Re: Frequent ZK session timeouts

Posted by Dillian Murphey <cr...@gmail.com>.

Possibly running more stable with 1.7 JVM.

Can someone explain the Zookeeper session?  SHould it never expire, unless
the broker becomes unresponsive?  I set a massive timeout value in the
broker config far beyond the amount of time I see the zk expiration.

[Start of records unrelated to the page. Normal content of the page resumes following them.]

Relaxed structures: InGa3Se3S

Hydrostatic pressure was applied to InGa3Se3S. The atoms and the lattice relaxed at each pressure.

InGa3Se3S (P3m1), relaxed in PBEsol+D3(BJ) (GPAW):
{"group": "P3m1", "cell": {"a": 3.732, "c": 15.526}, "sites": [["Ga", "1a", 0, 0, 0.4178], ["Ga", "1a", 0, 0, 0.5739], ["Ga", "1b", "1/3", "2/3", 0.0936], ["In", "1b", "1/3", "2/3", 0.9273], ["S", "1a", 0, 0, 0.1594], ["Se", "1a", 0, 0, 0.8361], ["Se", "1c", "2/3", "1/3", 0.3418], ["Se", "1c", "2/3", "1/3", 0.6501]]}

InGa3Se3S (P3m1), relaxed in LDA (CP2K):
{"group": "P3m1", "cell": {"a": 3.739, "c": 15.829}, "sites": [["Ga", "1a", 0, 0, 0.4185], ["Ga", "1a", 0, 0, 0.5707], ["Ga", "1b", "1/3", "2/3", 0.0934], ["In", "1b", "1/3", "2/3", 0.9303], ["S", "1a", 0, 0, 0.1566], ["Se", "1a", 0, 0, 0.8413], ["Se", "1c", "2/3", "1/3", 0.3453], ["Se", "1c", "2/3", "1/3", 0.644]]}

InGa3Se3S (P3m1), at 1.5 GPa, relaxed in r2SCAN+D3(BJ) (VASP):
{"group": "P3m1", "cell": {"a": 3.739, "c": 15.717}, "sites": [["Ga", "1a", 0, 0, 0.4189], ["Ga", "1a", 0, 0, 0.5725], ["Ga", "1b", "1/3", "2/3", 0.0934], ["In", "1b", "1/3", "2/3", 0.9285], ["S", "1a", 0, 0, 0.1565], ["Se", "1a", 0, 0, 0.8388], ["Se", "1c", "2/3", "1/3", 0.3455], ["Se", "1c", "2/3", "1/3", 0.6458]]}

InGa3Se3S (P3m1), at 1.5 GPa, relaxed in rev-vdW-DF2 (VASP):
{"group": "P3m1", "cell": {"a": 3.769, "c": 15.673}, "sites": [["Ga", "1a", 0, 0, 0.4179], ["Ga", "1a", 0, 0, 0.5731], ["Ga", "1b", "1/3", "2/3", 0.0945], ["In", "1b", "1/3", "2/3", 0.9279], ["S", "1a", 0, 0, 0.159], ["Se", "1a", 0, 0, 0.8365], ["Se", "1c", "2/3", "1/3", 0.3427], ["Se", "1c", "2/3", "1/3", 0.6484]]}

InGa3Se3S (P3m1), at 1.5 GPa, relaxed in PBEsol+D3(BJ) (GPAW):
{"group": "P3m1", "cell": {"a": 3.702, "c": 15.236}, "sites": [["Ga", "1a", 0, 0, 0.4166], ["Ga", "1a", 0, 0, 0.5747], ["Ga", "1b", "1/3", "2/3", 0.095], ["In", "1b", "1/3", "2/3", 0.9267], ["S", "1a", 0, 0, 0.1624], ["Se", "1a", 0, 0, 0.8332], ["Se", "1c", "2/3", "1/3", 0.3387], ["Se", "1c", "2/3", "1/3", 0.6527]]}

InGa3Se3S (P3m1), at 1.5 GPa, relaxed in LDA (CP2K):
{"group": "P3m1", "cell": {"a": 3.709, "c": 15.403}, "sites": [["Ga", "1a", 0, 0, 0.4173], ["Ga", "1a", 0, 0, 0.5728], ["Ga", "1b", "1/3", "2/3", 0.0949], ["In", "1b", "1/3", "2/3", 0.9283], ["S", "1a", 0, 0, 0.16], ["Se", "1a", 0, 0, 0.8364], ["Se", "1c", "2/3", "1/3", 0.3418], ["Se", "1c", "2/3", "1/3", 0.6484]]}

InGa3Se3S (P3m1), at 3 GPa, relaxed in r2SCAN+D3(BJ) (VASP):
{"group": "P3m1", "cell": {"a": 3.711, "c": 15.448}, "sites": [["Ga", "1a", 0, 0, 0.4179], ["Ga", "1a", 0, 0, 0.5733], ["Ga", "1b", "1/3", "2/3", 0.0947], ["In", "1b", "1/3", "2/3", 0.9279], ["S", "1a", 0, 0, 0.159], ["Se", "1a", 0, 0, 0.8362], ["Se", "1c", "2/3", "1/3", 0.343], ["Se", "1c", "2/3", "1/3", 0.6481]]}

InGa3Se3S (P3m1), at 3 GPa, relaxed in rev-vdW-DF2 (VASP):
{"group": "P3m1", "cell": {"a": 3.737, "c": 15.407}, "sites": [["Ga", "1a", 0, 0, 0.4169], ["Ga", "1a", 0, 0, 0.5738], ["Ga", "1b", "1/3", "2/3", 0.0957], ["In", "1b", "1/3", "2/3", 0.9274], ["S", "1a", 0, 0, 0.1615], ["Se", "1a", 0, 0, 0.8339], ["Se", "1c", "2/3", "1/3", 0.3401], ["Se", "1c", "2/3", "1/3", 0.6507]]}

InGa3Se3S (P3m1), at 3 GPa, relaxed in PBEsol+D3(BJ) (GPAW):
{"group": "P3m1", "cell": {"a": 3.674, "c": 15.041}, "sites": [["Ga", "1a", 0, 0, 0.416], ["Ga", "1a", 0, 0, 0.5751], ["Ga", "1b", "1/3", "2/3", 0.0958], ["In", "1b", "1/3", "2/3", 0.9264], ["S", "1a", 0, 0, 0.1644], ["Se", "1a", 0, 0, 0.8312], ["Se", "1c", "2/3", "1/3", 0.3367], ["Se", "1c", "2/3", "1/3", 0.6545]]}

InGa3Se3S (P3m1), at 3 GPa, relaxed in LDA (CP2K):
{"group": "P3m1", "cell": {"a": 3.683, "c": 15.149}, "sites": [["Ga", "1a", 0, 0, 0.4164], ["Ga", "1a", 0, 0, 0.5735], ["Ga", "1b", "1/3", "2/3", 0.0962], ["In", "1b", "1/3", "2/3", 0.9278], ["S", "1a", 0, 0, 0.1624], ["Se", "1a", 0, 0, 0.8338], ["Se", "1c", "2/3", "1/3", 0.3393], ["Se", "1c", "2/3", "1/3", 0.6507]]}

InGa3Se3S (P3m1), at 4.5 GPa, relaxed in r2SCAN+D3(BJ) (VASP):
{"group": "P3m1", "cell": {"a": 3.686, "c": 15.241}, "sites": [["Ga", "1a", 0, 0, 0.4169], ["Ga", "1a", 0, 0, 0.5735], ["Ga", "1b", "1/3", "2/3", 0.0959], ["In", "1b", "1/3", "2/3", 0.9278], ["S", "1a", 0, 0, 0.1611], ["Se", "1a", 0, 0, 0.8344], ["Se", "1c", "2/3", "1/3", 0.3408], ["Se", "1c", "2/3", "1/3", 0.6495]]}

InGa3Se3S (P3m1), at 4.5 GPa, relaxed in rev-vdW-DF2 (VASP):
{"group": "P3m1", "cell": {"a": 3.708, "c": 15.214}, "sites": [["Ga", "1a", 0, 0, 0.4163], ["Ga", "1a", 0, 0, 0.5742], ["Ga", "1b", "1/3", "2/3", 0.0964], ["In", "1b", "1/3", "2/3", 0.9271], ["S", "1a", 0, 0, 0.1633], ["Se", "1a", 0, 0, 0.832], ["Se", "1c", "2/3", "1/3", 0.3383], ["Se", "1c", "2/3", "1/3", 0.6524]]}

InGa3Se3S (P3m1), at 4.5 GPa, relaxed in PBEsol+D3(BJ) (GPAW):
{"group": "P3m1", "cell": {"a": 3.648, "c": 14.894}, "sites": [["Ga", "1a", 0, 0, 0.4155], ["Ga", "1a", 0, 0, 0.5753], ["Ga", "1b", "1/3", "2/3", 0.0963], ["In", "1b", "1/3", "2/3", 0.9263], ["S", "1a", 0, 0, 0.1659], ["Se", "1a", 0, 0, 0.8297], ["Se", "1c", "2/3", "1/3", 0.3351], ["Se", "1c", "2/3", "1/3", 0.6559]]}

InGa3Se3S (P3m1), at 4.5 GPa, relaxed in LDA (CP2K):
{"group": "P3m1", "cell": {"a": 3.658, "c": 14.968}, "sites": [["Ga", "1a", 0, 0, 0.4158], ["Ga", "1a", 0, 0, 0.574], ["Ga", "1b", "1/3", "2/3", 0.0969], ["In", "1b", "1/3", "2/3", 0.9274], ["S", "1a", 0, 0, 0.1641], ["Se", "1a", 0, 0, 0.8319], ["Se", "1c", "2/3", "1/3", 0.3376], ["Se", "1c", "2/3", "1/3", 0.6524]]}

InGa3Se3S (P3m1), at 6 GPa, relaxed in r2SCAN+D3(BJ) (VASP) (doubtful):
{"group": "P3m1", "cell": {"a": 3.662, "c": 15.084}, "sites": [["Ga", "1a", 0, 0, 0.4165], ["Ga", "1a", 0, 0, 0.574], ["Ga", "1b", "1/3", "2/3", 0.0964], ["In", "1b", "1/3", "2/3", 0.9275], ["S", "1a", 0, 0, 0.1624], ["Se", "1a", 0, 0, 0.8328], ["Se", "1c", "2/3", "1/3", 0.3394], ["Se", "1c", "2/3", "1/3", 0.651]]}

InGa3Se3S (P3m1), at 6 GPa, relaxed in rev-vdW-DF2 (VASP):
{"group": "P3m1", "cell": {"a": 3.681, "c": 15.068}, "sites": [["Ga", "1a", 0, 0, 0.416], ["Ga", "1a", 0, 0, 0.5745], ["Ga", "1b", "1/3", "2/3", 0.0969], ["In", "1b", "1/3", "2/3", 0.927], ["S", "1a", 0, 0, 0.1646], ["Se", "1a", 0, 0, 0.8305], ["Se", "1c", "2/3", "1/3", 0.3369], ["Se", "1c", "2/3", "1/3", 0.6537]]}

InGa3Se3S (P3m1), at 6 GPa, relaxed in PBEsol+D3(BJ) (GPAW):
{"group": "P3m1", "cell": {"a": 3.624, "c": 14.776}, "sites": [["Ga", "1a", 0, 0, 0.4152], ["Ga", "1a", 0, 0, 0.5755], ["Ga", "1b", "1/3", "2/3", 0.0967], ["In", "1b", "1/3", "2/3", 0.9262], ["S", "1a", 0, 0, 0.1671], ["Se", "1a", 0, 0, 0.8284], ["Se", "1c", "2/3", "1/3", 0.3338], ["Se", "1c", "2/3", "1/3", 0.6571]]}

InGa3Se3S (P3m1), at 6 GPa, relaxed in LDA (CP2K):
{"group": "P3m1", "cell": {"a": 3.635, "c": 14.827}, "sites": [["Ga", "1a", 0, 0, 0.4155], ["Ga", "1a", 0, 0, 0.5744], ["Ga", "1b", "1/3", "2/3", 0.0973], ["In", "1b", "1/3", "2/3", 0.9272], ["S", "1a", 0, 0, 0.1653], ["Se", "1a", 0, 0, 0.8303], ["Se", "1c", "2/3", "1/3", 0.3362], ["Se", "1c", "2/3", "1/3", 0.6538]]}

Is
this entirely on the kafka side, or could zookeeper be doing something?
>From my zk logs I didn't see anything unusual, just exceptions as a result
of the zk session expiring (my guess).

tnx

On Tue, Jan 12, 2016 at 3:05 PM, Dillian Murphey <cr...@gmail.com>
wrote:

> Our 2 node kafka cluster has become unhealthy.  We're running zookeeper as
> a 3 node system, which very light load.
>
> What seems to be happening is in the controller log we get a ZK session
> expire message, and in the process of re-assigning the leader for the
> partitions (if I'm understanding this right, please correct me), the broker
> goes offline and it interrupts our applications that are publishing
> messages.
>
> We don't see this in production, and kafka has been stable for months,
> since september.
>
> I've searched a lot and found some similiar complaints but no real
> solutions.
>
> I'm running 0.8.2 and JVM 1.6.X on ubuntu.
>
> Thanks for any ideas at all.
>
>